Goal of the exercise: Your answer must hold only the lines below from the line containing "[DFT (PBEsol)] BaAuInAs2" through the line containing "Crystal, System, Theory, Remark, P.E.", each reproduced exactly.

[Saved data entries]

'''

1. Ca3Al3NbSi2O14 [P321]: DFT-HSE06 volume 11.9 Å³/atom
2. sodium bismuth sulfide (NaBiS₂) [I4₁/amd, #141], (101) slab: DFT-r2SCAN surface energy 0.32 J/m2
3. Ba [Im-3m]: r2SCAN+rVV10 density 3.63 g/cm³, cohesive energy 2.23 eV/atom, states at Fermi level 1.137 per eV per atom [lab value: density 3.6 g/cm³ (298 K, from structural data), cohesive energy 42.5 kcal/mol (bcc, heat of sublimation)]
4. TlIn₁₆Se₇S₁₆ [Pmm2, #25], NM calculation: HSEsol formation energy -0.59 eV/atom
5. Ti₂GaN [Cmcm, #63], (011) slab: DFT-r2SCAN surface energy 1.76 J/m2
6. TiNb₇N₁₂ [Pmm2, #25]: DFT-r2SCAN density 7.06 g/cm³, energy above competing phases 82 meV/atom, cohesive energy 6.49 eV/atom, states at Fermi level 0.20 per eV per atom
7. Ba₂La₂Cu₁₃ [R-3m, #166]: DFT-r2SCAN density 6.14 g/cm³, energy above competing phases 50 meV/atom, cohesive energy 3.74 eV/atom, states at Fermi level 0.46 per eV per atom
8. Ba₃AlO₃NH₂ [Fmm2, #42]: DFT-HSE06 calculated least direct gap 4.54 eV
9. Zr₂Te [P4/nmm, #129]: r2SCAN+rVV10 formation energy -0.69 eV/atom
10. Ge31MoTe8Se24 [Cm]: r2SCAN+rVV10 volume 24.2 Å³/atom
11. AlRuO₄ [I4₁md, #109]: DFT-r2SCAN density 5.44 g/cm³, cohesive energy 5.53 eV/atom
12. thallous phosphate (Tl₃PO₄) [P6₃, #173]: r2SCAN+rVV10 volume 18.6 Å³/atom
Simulation summary

Crystal	Space group	System	Theory	Theoretical bandgap [eV]
tetragonal Sb4AlP4As	I-4m2	lattice parameters set to In4AlP4As values	HSE	0.00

Simulation summary

[DFT-LDA] Hg2PCl (P3m1): volume per atom = 26.7 A^3/atom
[PET-MAD-S 1.6 (machine-learned potential)] Hf2Mo3C5 (R-3m), +1% isotropic strain within the (0001) plane: volume per atom = 11.2 A^3/atom
[DFT (PBEsol)] Ba3Al2Si2 (Immm), +1.5% isotropic strain within the (100) plane: volume per atom = 31.2 A^3/atom [measured: unstrained Ba3Al2Si2 (Immm): volume 29.86 Å³/atom (diffraction)]
[DFT (PBEsol)] K3NaW2O6 (P-3): volume per atom = 20.2 A^3/atom
[PBE+D3(BJ)] Al2Cu (Immm): volume per atom = 14.1 A^3/atom [measured: Al2Cu (I4/mcm): volume 14.96 Å³/atom (diffraction)]
[DFT (PBEsol)] Mg2CdAsP (Pmm2): volume per atom = 20.3 A^3/atom
[PET-OMat-S (machine-learned potential)] Sr2TiMnO6 (P4/mmm), ε_[100] = +1%, uniaxial (remark: not the ground state): volume per atom = 12.0 A^3/atom
[PET-OMAD-S+D3(BJ) (machine-learned potential)] Mg2Cd2SeTe3 (Fmm2): volume per atom = 30.8 A^3/atom
[MACE-MPA-0 (machine-learned potential)] Sr2TiRuO6 (P4/mmm): volume per atom = 12.4 A^3/atom
[DFT (PBEsol)] BaAuInAs2 (P3m1): volume per atom = 27.1 A^3/atom
[PET-OMat-S (machine-learned potential)] SrPbSnTiO6 (I-4), -1.5% isotropic strain within the (100) plane: volume per atom = 12.9 A^3/atom
[r²SCAN+rVV10] BeBrCl (Pbam), -3% uniaxial strain along [001]: volume per atom = 23.7 A^3/atom
[DFT (PBEsol)] Ni3Fe (I4/mmm), -2.4% biaxial strain in the (001) plane: volume per atom = 10.4 A^3/atom [measured: unstrained Ni3Fe (Pm-3m): volume 11.14 Å³/atom (diffraction)]
[DFT (PBEsol)] CSi3 (R3m), -1.2% isotropic strain within the (0001) plane: volume per atom = 14.2 A^3/atom
[r2SCAN meta-GGA] hexagonal close-packed Sn: volume per atom = 27.0 A^3/atom [measured: Sn (I41/amd): volume 27.05 Å³/atom (diffraction)]
[DFT-LDA] Hf3Ti2Ga3 (P63/mcm), -1.2% isotropic strain within the (0001) plane: volume per atom = 16.8 A^3/atom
Crystal, System, Theory, Remark, P.E. w.r.t. the resting slab and a non-interacting projectile [eV]
pristine W(100), "one impact of a neutral 15 eV He atom, incident along the normal, on a line that passes 0.90 Å from W at the top and 1.31 Å from W 1.5 Å below the top, slab at 0 K, at the moment of the greatest force on the projectile", PBEsol on r2SCAN geometries, "not checked against measurements; one trajectory, not a mean", 8.50
F-terminated Si(100)-(2×1) (one F per dimer atom), "one impact of a neutral 35 eV Ar atom, incident along the normal, aimed at a point 0.1 Å from the highest Si atom, on a line that passes 0.59 Å from F 1.5 Å above the top and 0.10 Å from Si at the top, slab at 0 K, at the moment of the greatest force on the projectile", r2SCAN, "not checked against measurements; one trajectory, not a mean", 11.51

intermetallic Au₃In (space group #139) was studied in BLYP, where its computed electronic band gap equals 0.0 eV.

InAl₄N₂Sb₃ (space group #160) was studied in vdW-DF-cx, where its computed electronic band gap equals 0.0 eV.

C16H11N3 (space group P-1) was studied in PBE0, where its computed electronic band gap equals 3.3 eV.

Within DFT (LDA), intermetallic Rh₆IrPt (space group #123) is found to have a computed electronic band gap of 0.0 eV.

intermetallic HfNi₇ (space group #187) was studied in PBEsol+DMFT, where its computed electronic band gap equals 0.0 eV.

Within DFT-HSE06, InB₃AsPSb₂ (space group #24) is found to have a computed electronic band gap of 0.6 eV.

Within DFT-HSE06, Ga₅AlP₂Sb₄ (space group #5) (-2.4% biaxial strain in the (001) plane) is found to have a computed electronic band gap of 1.2 eV.

Within DFT-HSE06, the scandium gallium aluminum nitride Sc₃GaAl₂N₆ (space group #8) (+1.6% uniaxial strain along [001]) is found to have a computed electronic band gap of 3.5 eV.

Within PBEsol+SOC, La₂STeH₂ (space group #164) is found to have a computed electronic band gap of 1.5 eV.

Within DFT (LDA), H₅NCl₂ (space group #44) (+3.6% shear strain between [010] and [001]) is found to have a computed electronic band gap of 5.1 eV.

Within DFT-HSE06, the calcium lanthanum niobium oxide Ca₂LaNbO₆ (space group #12) is found to have a computed electronic band gap of 4.5 eV.

the strontium tin antimonide Sr₂SnSb₂ (space group #71) (on the lattice of Sr2SnBi2) was studied in DFT-PBEsol, where its computed electronic band gap equals 0.0 eV.

Within DFT-HSE06, the platinum nickel germanide PtNi₂Ge₄ (space group #166) (+1.2% biaxial strain in the (0001) plane) is found to have a computed electronic band gap of 0.0 eV.

the lithium titanium fluoride Li₂TiF₆ (space group #136) (+2.4% biaxial strain in the (100) plane, other dimensions held) was studied in DFT-HSE06, where its computed electronic band gap equals 6.7 eV.

Ga₂Al₄N₃P₃ (space group #8) was studied in TPSS, where its computed electronic band gap equals 0.3 eV.

C₁₂H₁₂N₂S₂ (space group #2) (at 3 GPa) was studied in HSE06+D3, where its computed electronic band gap equals 3.2 eV.

Within DFT-PBEsol, the cesium gold germanide Cs₃AuGe₄ (space group #59) is found to have a computed electronic band gap of 0.9 eV.

AlGaTeSSe (space group #7) was studied in DFT-HSE06, where its computed electronic band gap equals 2.8 eV.

the calcium uranium silicide CaUSi₄ (space group #119) was studied in DFT-r2SCAN, where its computed electronic band gap equals 0.0 eV.

NaZrPO₅ (space group #15) (+2.4% biaxial strain in the (001) plane) was studied in DFT-PBEsol, where its computed electronic band gap equals 4.1 eV.

Within DFT-HSE06, intermetallic IrRhNi₄Al₆ (space group #107) is found to have a computed electronic band gap of 0.0 eV.

intermetallic FeNi₂Ga (space group #123) (at 2.5 GPa) was studied in DFT-HSE06, where its computed electronic band gap equals 0.0 eV.

Sc₂SeTe₂ (space group #166) was studied in sX-LDA, where its computed electronic band gap equals 0.6 eV.

C₁₆H₆S₆ (space group #15) was studied in DD-r²SCANH, where its computed electronic band gap equals 2.7 eV.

'''

Answer section:
[DFT (PBEsol)] BaAuInAs2 (P3m1): volume per atom = 27.1 A^3/atom
[PET-OMat-S (machine-learned potential)] SrPbSnTiO6 (I-4), -1.5% isotropic strain within the (100) plane: volume per atom = 12.9 A^3/atom
[r²SCAN+rVV10] BeBrCl (Pbam), -3% uniaxial strain along [001]: volume per atom = 23.7 A^3/atom
[DFT (PBEsol)] Ni3Fe (I4/mmm), -2.4% biaxial strain in the (001) plane: volume per atom = 10.4 A^3/atom [measured: unstrained Ni3Fe (Pm-3m): volume 11.14 Å³/atom (diffraction)]
[DFT (PBEsol)] CSi3 (R3m), -1.2% isotropic strain within the (0001) plane: volume per atom = 14.2 A^3/atom
[r2SCAN meta-GGA] hexagonal close-packed Sn: volume per atom = 27.0 A^3/atom [measured: Sn (I41/amd): volume 27.05 Å³/atom (diffraction)]
[DFT-LDA] Hf3Ti2Ga3 (P63/mcm), -1.2% isotropic strain within the (0001) plane: volume per atom = 16.8 A^3/atom
Crystal, System, Theory, Remark, P.E. w.r.t. the resting slab and a non-interacting projectile [eV]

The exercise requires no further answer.